According to the forum thread about a pipeline sometimes not being launched as expected, in which sockets do the 2 IMX477 modules run?

§ **Given passage**
-----

Pipeline sometimes not being launched as expected

jakaskerl · Dec 5, 2023

Hi lincolnxlw
This is very strange, could you send the minimal reproducible example so I can try to debug it? Are you using any multiprocessing/threading that could cause a race condition or something similar? Perhaps there is a bug somewhere on our side.

Thanks,
Jaka

Llincolnxlw · Dec 9, 2023

jakaskerl

Thanks for the reply. I will prepare something for you.

Lincoln

Llincolnxlw · Dec 12, 2023

Hi jakaskerl

The link should contain the MRE for this issue.

Hardware

OAK FFC-3P with 2 IMX477 modules running in 1080P in CAM B and CAM C sockets

The MRE is an minimum ROS package depends on depthai-ros noetic.

root@83d31607bd1d:/workspaces/depthai_catkin_ws/src/minimum_image_publisher# tree . -h

.

├── [1.2K] CMakeLists.txt

├── [4.0K] config

│ └── [1.4K] yolov6n.yaml

├── [4.0K] include

│ └── [4.0K] minimum_image_publisher

├── [4.0K] models

│ └── [8.9M] yolov6n_openvino_2022.1_6shave.blob

├── [2.0K] package.xml

└── [4.0K] src

└── [ 11K] image_publisher.cpp

5 directories, 5 files

There are also instructions inside the link for how to reproduce the problem.

Attached below are two screenshots, one when the pipeline is running correctly, and one when the left side camera path is totally blocked.

Let me know what do you think.

Thanks

Lincoln

Llincolnxlw · Dec 14, 2023

@jakaskerl

Just to follow up, any questions regarding the MRE I provided.

Also, I created the exact same pipeline in python running with depthai-library docker image, and I will run 10 times without any problem. I attach the python script below.

#!/usr/bin/env python3

from pathlib import Path
import cv2
import depthai as dai
import numpy as np
import argparse
import time
import errno
import os
import sys
import json

parser = argparse.ArgumentParser()

-----

§ **Entries shown**

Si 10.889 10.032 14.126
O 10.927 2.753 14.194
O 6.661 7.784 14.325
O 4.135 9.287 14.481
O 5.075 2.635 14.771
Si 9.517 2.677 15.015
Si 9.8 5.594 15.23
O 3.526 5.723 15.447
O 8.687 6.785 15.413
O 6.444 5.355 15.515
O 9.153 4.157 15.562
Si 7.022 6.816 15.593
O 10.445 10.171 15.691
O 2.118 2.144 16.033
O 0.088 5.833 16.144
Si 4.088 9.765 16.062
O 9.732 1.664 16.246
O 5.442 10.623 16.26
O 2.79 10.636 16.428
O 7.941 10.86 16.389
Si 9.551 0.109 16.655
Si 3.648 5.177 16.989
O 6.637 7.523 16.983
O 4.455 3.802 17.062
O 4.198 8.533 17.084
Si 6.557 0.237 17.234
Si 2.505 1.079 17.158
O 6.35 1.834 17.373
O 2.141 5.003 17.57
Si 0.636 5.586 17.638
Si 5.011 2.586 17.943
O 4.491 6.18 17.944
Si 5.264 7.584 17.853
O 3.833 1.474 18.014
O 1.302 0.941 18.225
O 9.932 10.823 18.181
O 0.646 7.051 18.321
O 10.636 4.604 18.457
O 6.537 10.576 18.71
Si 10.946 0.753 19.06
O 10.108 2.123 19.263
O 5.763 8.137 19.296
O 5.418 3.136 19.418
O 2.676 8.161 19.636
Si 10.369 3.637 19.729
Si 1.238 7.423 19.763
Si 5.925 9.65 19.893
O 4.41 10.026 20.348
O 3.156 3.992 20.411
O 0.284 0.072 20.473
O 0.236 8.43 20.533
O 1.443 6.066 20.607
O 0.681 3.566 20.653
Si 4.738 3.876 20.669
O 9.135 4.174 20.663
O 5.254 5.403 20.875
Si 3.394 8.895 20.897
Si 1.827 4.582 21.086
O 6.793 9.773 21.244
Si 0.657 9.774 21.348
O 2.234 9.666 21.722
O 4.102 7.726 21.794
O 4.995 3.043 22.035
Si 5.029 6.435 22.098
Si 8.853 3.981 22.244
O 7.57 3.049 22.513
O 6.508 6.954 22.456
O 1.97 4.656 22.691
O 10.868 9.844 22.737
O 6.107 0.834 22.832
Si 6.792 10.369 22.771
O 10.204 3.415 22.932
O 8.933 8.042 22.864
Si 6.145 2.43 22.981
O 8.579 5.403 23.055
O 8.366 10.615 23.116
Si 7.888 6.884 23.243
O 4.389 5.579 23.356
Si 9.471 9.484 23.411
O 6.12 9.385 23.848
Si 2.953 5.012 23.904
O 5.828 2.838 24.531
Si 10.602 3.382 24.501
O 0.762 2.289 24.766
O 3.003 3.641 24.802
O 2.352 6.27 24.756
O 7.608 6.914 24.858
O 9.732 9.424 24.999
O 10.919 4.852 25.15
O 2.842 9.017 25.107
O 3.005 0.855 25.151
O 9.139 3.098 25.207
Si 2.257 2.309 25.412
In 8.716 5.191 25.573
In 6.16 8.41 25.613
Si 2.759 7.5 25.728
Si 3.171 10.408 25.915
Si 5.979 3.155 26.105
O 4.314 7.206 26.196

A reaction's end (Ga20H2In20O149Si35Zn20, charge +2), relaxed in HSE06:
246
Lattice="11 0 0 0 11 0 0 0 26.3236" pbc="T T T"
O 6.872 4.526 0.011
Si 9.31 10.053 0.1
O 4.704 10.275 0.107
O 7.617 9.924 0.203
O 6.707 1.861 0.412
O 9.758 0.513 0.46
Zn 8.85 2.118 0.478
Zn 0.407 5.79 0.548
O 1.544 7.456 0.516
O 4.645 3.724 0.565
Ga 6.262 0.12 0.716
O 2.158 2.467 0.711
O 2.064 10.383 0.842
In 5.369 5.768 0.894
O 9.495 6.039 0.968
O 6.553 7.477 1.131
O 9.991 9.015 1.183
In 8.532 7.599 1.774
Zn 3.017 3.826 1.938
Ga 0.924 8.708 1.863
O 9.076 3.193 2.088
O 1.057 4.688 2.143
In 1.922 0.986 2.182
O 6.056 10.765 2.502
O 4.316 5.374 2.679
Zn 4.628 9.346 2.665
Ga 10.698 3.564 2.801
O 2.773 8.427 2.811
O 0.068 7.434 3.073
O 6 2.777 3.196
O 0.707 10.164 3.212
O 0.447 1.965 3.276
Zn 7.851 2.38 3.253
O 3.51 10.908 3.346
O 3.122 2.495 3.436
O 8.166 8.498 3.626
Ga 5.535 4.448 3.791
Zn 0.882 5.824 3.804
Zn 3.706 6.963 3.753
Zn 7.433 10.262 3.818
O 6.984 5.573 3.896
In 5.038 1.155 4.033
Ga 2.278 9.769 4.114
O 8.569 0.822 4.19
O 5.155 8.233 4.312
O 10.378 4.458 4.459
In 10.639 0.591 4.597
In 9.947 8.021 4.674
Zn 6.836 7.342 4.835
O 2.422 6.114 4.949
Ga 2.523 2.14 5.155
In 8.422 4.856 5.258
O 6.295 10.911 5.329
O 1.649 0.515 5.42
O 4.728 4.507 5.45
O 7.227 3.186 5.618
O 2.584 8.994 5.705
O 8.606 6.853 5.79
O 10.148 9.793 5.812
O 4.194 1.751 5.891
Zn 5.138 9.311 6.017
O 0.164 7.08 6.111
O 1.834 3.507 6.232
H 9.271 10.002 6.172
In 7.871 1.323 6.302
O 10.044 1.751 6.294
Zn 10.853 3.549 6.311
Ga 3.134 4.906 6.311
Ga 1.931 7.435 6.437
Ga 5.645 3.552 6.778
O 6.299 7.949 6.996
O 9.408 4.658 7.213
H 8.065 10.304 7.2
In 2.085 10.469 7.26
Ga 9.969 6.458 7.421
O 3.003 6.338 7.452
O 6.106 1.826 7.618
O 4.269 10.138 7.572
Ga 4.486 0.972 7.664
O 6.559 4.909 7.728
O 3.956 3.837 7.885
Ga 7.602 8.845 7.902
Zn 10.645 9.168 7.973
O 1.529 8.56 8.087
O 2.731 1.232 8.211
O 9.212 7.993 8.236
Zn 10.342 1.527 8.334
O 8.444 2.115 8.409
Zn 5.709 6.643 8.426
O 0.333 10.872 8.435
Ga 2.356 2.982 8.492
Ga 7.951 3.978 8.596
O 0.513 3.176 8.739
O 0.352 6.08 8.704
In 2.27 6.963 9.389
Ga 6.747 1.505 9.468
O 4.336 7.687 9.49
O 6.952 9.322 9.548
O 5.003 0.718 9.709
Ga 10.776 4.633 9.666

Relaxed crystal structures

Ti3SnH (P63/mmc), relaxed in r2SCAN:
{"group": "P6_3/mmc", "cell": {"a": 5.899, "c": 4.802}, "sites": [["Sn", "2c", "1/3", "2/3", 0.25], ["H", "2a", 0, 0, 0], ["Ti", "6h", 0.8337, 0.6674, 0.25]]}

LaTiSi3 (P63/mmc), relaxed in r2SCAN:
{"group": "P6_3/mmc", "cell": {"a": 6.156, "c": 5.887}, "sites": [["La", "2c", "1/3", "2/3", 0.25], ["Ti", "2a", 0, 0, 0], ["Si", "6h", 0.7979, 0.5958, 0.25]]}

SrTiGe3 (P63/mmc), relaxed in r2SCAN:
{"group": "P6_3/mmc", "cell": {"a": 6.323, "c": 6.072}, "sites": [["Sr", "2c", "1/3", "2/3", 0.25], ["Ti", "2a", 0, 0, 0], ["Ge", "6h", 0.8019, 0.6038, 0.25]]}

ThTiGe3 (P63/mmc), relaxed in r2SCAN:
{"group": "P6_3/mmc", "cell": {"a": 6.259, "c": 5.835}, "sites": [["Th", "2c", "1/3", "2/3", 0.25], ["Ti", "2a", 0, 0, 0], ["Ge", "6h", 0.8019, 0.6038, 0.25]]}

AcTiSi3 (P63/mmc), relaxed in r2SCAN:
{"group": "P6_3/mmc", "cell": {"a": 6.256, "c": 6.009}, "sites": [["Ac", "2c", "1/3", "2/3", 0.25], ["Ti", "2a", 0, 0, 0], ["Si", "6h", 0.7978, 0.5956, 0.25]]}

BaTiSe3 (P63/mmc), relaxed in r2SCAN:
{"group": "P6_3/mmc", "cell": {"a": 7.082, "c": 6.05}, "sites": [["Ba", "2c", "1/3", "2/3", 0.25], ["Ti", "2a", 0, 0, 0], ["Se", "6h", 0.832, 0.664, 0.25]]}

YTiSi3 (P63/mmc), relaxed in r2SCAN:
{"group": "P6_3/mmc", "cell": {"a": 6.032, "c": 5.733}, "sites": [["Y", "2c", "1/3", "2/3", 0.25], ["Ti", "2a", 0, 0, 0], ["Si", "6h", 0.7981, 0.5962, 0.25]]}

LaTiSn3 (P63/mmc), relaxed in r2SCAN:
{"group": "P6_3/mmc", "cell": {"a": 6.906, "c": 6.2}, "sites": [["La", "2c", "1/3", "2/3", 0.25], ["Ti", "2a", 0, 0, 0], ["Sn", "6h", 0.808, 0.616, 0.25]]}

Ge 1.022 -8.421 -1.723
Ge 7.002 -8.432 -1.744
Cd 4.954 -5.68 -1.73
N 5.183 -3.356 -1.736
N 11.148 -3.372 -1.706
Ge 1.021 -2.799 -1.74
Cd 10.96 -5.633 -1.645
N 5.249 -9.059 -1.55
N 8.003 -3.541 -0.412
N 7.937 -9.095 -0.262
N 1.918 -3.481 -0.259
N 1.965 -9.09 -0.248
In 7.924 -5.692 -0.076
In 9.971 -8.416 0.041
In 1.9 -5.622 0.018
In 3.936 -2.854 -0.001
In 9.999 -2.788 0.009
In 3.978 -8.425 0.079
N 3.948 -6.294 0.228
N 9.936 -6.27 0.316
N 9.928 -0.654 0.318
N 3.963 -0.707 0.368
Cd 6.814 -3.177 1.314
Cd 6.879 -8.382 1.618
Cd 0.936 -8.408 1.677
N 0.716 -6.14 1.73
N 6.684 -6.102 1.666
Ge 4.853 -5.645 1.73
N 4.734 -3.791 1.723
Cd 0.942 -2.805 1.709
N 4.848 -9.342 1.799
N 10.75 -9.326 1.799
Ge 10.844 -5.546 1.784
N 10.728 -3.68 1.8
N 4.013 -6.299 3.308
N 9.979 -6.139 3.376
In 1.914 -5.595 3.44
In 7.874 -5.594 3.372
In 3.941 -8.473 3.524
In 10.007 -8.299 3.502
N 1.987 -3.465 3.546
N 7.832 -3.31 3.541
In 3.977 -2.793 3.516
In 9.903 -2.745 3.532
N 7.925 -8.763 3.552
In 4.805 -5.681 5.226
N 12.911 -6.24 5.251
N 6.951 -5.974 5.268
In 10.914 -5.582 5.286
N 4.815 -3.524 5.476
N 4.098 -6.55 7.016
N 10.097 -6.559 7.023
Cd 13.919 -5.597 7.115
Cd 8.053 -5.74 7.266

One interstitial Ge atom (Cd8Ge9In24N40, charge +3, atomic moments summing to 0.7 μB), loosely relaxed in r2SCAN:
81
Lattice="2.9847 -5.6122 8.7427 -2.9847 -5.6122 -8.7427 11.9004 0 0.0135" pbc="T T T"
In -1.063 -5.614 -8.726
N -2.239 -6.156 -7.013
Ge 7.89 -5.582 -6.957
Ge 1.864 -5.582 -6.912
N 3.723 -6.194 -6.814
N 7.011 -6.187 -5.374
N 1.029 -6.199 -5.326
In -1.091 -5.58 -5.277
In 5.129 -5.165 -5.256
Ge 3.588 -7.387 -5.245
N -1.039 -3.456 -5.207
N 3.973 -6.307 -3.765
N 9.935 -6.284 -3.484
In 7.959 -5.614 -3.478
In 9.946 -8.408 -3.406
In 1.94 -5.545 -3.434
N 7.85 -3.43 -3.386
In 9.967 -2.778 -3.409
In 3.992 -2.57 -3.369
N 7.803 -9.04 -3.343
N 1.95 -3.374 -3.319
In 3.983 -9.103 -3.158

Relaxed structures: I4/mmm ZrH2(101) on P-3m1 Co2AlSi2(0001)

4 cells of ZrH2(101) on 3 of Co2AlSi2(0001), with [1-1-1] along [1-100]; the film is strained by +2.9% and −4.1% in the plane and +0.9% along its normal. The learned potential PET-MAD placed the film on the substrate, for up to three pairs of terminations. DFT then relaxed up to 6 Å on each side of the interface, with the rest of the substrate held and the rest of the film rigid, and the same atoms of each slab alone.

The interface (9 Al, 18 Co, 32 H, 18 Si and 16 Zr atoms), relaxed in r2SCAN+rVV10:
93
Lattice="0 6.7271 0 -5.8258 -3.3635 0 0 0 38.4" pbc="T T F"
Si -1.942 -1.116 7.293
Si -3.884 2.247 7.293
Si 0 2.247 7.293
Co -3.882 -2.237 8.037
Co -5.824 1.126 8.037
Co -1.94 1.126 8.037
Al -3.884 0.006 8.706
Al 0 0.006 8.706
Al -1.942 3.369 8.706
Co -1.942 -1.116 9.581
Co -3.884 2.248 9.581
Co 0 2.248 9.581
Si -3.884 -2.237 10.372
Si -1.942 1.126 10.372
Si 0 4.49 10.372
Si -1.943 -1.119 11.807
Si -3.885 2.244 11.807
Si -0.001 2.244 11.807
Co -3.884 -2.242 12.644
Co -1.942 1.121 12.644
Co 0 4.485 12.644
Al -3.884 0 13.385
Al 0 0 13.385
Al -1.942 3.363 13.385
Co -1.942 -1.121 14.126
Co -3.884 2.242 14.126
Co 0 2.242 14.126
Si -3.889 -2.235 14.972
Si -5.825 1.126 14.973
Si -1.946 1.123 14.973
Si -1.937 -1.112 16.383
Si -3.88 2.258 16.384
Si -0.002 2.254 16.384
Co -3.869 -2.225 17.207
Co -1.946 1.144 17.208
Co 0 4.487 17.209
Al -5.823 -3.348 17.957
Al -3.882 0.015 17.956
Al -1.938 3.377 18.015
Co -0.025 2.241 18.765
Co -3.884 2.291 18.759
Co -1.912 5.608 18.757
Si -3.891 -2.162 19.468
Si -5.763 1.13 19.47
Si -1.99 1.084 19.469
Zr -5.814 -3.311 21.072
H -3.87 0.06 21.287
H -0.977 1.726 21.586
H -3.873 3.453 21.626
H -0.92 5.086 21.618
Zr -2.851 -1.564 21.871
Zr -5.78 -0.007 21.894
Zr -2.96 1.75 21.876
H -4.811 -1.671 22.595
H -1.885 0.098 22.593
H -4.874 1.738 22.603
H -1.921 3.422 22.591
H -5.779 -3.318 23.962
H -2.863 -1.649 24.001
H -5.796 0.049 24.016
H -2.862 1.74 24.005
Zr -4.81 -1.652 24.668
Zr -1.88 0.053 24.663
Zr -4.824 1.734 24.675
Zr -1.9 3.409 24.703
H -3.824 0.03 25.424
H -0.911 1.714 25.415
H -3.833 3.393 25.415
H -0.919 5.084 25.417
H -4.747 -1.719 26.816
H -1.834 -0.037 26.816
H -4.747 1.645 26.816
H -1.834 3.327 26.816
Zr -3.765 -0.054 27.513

-----

§ **Written response**
CAM B and CAM C